## INSTRUCTIONS FOR THE TASK:
Lines below starting with the line with "Dy2Rh3Ge5 [Ibam] by" and going on through the line with "rVV10 predicts that" must be output exactly; the rest of the records must be left out.

[SUPPLIED RECORDS — start]

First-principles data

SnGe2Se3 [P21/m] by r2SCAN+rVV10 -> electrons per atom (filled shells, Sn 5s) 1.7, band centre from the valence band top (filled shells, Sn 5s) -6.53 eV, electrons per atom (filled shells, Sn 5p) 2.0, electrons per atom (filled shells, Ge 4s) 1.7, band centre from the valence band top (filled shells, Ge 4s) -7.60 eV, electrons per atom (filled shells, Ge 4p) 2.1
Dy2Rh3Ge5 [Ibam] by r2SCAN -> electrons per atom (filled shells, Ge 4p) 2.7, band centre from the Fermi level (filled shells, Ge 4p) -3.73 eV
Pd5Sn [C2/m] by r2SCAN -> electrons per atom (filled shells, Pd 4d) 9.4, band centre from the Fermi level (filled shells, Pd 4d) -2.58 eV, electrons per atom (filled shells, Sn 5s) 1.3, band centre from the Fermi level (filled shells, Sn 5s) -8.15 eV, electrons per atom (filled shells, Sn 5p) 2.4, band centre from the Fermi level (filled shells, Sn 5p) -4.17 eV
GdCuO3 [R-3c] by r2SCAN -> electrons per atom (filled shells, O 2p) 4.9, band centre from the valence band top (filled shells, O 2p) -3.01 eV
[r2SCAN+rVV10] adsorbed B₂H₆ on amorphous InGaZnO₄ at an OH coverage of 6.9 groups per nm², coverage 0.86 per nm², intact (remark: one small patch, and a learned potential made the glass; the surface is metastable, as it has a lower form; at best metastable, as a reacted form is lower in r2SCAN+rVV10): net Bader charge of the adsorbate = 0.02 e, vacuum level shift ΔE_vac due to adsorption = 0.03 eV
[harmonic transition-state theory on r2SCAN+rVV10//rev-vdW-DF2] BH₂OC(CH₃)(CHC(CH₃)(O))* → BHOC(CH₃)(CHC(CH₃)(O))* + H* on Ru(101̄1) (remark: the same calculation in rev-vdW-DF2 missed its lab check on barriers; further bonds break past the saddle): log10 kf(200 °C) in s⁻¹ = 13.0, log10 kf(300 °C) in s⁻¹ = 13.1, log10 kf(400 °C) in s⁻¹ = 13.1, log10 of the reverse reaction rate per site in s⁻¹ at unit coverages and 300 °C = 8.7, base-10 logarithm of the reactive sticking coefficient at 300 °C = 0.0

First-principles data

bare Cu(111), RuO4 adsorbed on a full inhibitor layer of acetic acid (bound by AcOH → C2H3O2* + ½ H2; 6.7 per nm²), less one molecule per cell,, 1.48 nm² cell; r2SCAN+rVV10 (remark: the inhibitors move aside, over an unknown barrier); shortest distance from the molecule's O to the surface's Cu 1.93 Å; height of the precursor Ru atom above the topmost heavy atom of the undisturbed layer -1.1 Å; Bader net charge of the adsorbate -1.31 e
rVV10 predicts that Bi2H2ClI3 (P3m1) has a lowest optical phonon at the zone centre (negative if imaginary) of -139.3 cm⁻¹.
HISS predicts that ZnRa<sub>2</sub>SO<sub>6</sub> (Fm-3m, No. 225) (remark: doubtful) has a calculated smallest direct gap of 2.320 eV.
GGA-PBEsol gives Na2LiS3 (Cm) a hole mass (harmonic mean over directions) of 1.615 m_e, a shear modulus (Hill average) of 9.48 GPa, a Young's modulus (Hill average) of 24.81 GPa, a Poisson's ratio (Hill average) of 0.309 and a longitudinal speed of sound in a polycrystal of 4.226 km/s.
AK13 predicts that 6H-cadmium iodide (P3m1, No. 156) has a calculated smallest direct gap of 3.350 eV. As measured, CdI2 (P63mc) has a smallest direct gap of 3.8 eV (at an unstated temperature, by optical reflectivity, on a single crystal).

[SUPPLIED RECORDS — finish]

## EXERCISE ANSWER:
Dy2Rh3Ge5 [Ibam] by r2SCAN -> electrons per atom (filled shells, Ge 4p) 2.7, band centre from the Fermi level (filled shells, Ge 4p) -3.73 eV
Pd5Sn [C2/m] by r2SCAN -> electrons per atom (filled shells, Pd 4d) 9.4, band centre from the Fermi level (filled shells, Pd 4d) -2.58 eV, electrons per atom (filled shells, Sn 5s) 1.3, band centre from the Fermi level (filled shells, Sn 5s) -8.15 eV, electrons per atom (filled shells, Sn 5p) 2.4, band centre from the Fermi level (filled shells, Sn 5p) -4.17 eV
GdCuO3 [R-3c] by r2SCAN -> electrons per atom (filled shells, O 2p) 4.9, band centre from the valence band top (filled shells, O 2p) -3.01 eV
[r2SCAN+rVV10] adsorbed B₂H₆ on amorphous InGaZnO₄ at an OH coverage of 6.9 groups per nm², coverage 0.86 per nm², intact (remark: one small patch, and a learned potential made the glass; the surface is metastable, as it has a lower form; at best metastable, as a reacted form is lower in r2SCAN+rVV10): net Bader charge of the adsorbate = 0.02 e, vacuum level shift ΔE_vac due to adsorption = 0.03 eV
[harmonic transition-state theory on r2SCAN+rVV10//rev-vdW-DF2] BH₂OC(CH₃)(CHC(CH₃)(O))* → BHOC(CH₃)(CHC(CH₃)(O))* + H* on Ru(101̄1) (remark: the same calculation in rev-vdW-DF2 missed its lab check on barriers; further bonds break past the saddle): log10 kf(200 °C) in s⁻¹ = 13.0, log10 kf(300 °C) in s⁻¹ = 13.1, log10 kf(400 °C) in s⁻¹ = 13.1, log10 of the reverse reaction rate per site in s⁻¹ at unit coverages and 300 °C = 8.7, base-10 logarithm of the reactive sticking coefficient at 300 °C = 0.0

First-principles data

bare Cu(111), RuO4 adsorbed on a full inhibitor layer of acetic acid (bound by AcOH → C2H3O2* + ½ H2; 6.7 per nm²), less one molecule per cell,, 1.48 nm² cell; r2SCAN+rVV10 (remark: the inhibitors move aside, over an unknown barrier); shortest distance from the molecule's O to the surface's Cu 1.93 Å; height of the precursor Ru atom above the topmost heavy atom of the undisturbed layer -1.1 Å; Bader net charge of the adsorbate -1.31 e
rVV10 predicts that Bi2H2ClI3 (P3m1) has a lowest optical phonon at the zone centre (negative if imaginary) of -139.3 cm⁻¹.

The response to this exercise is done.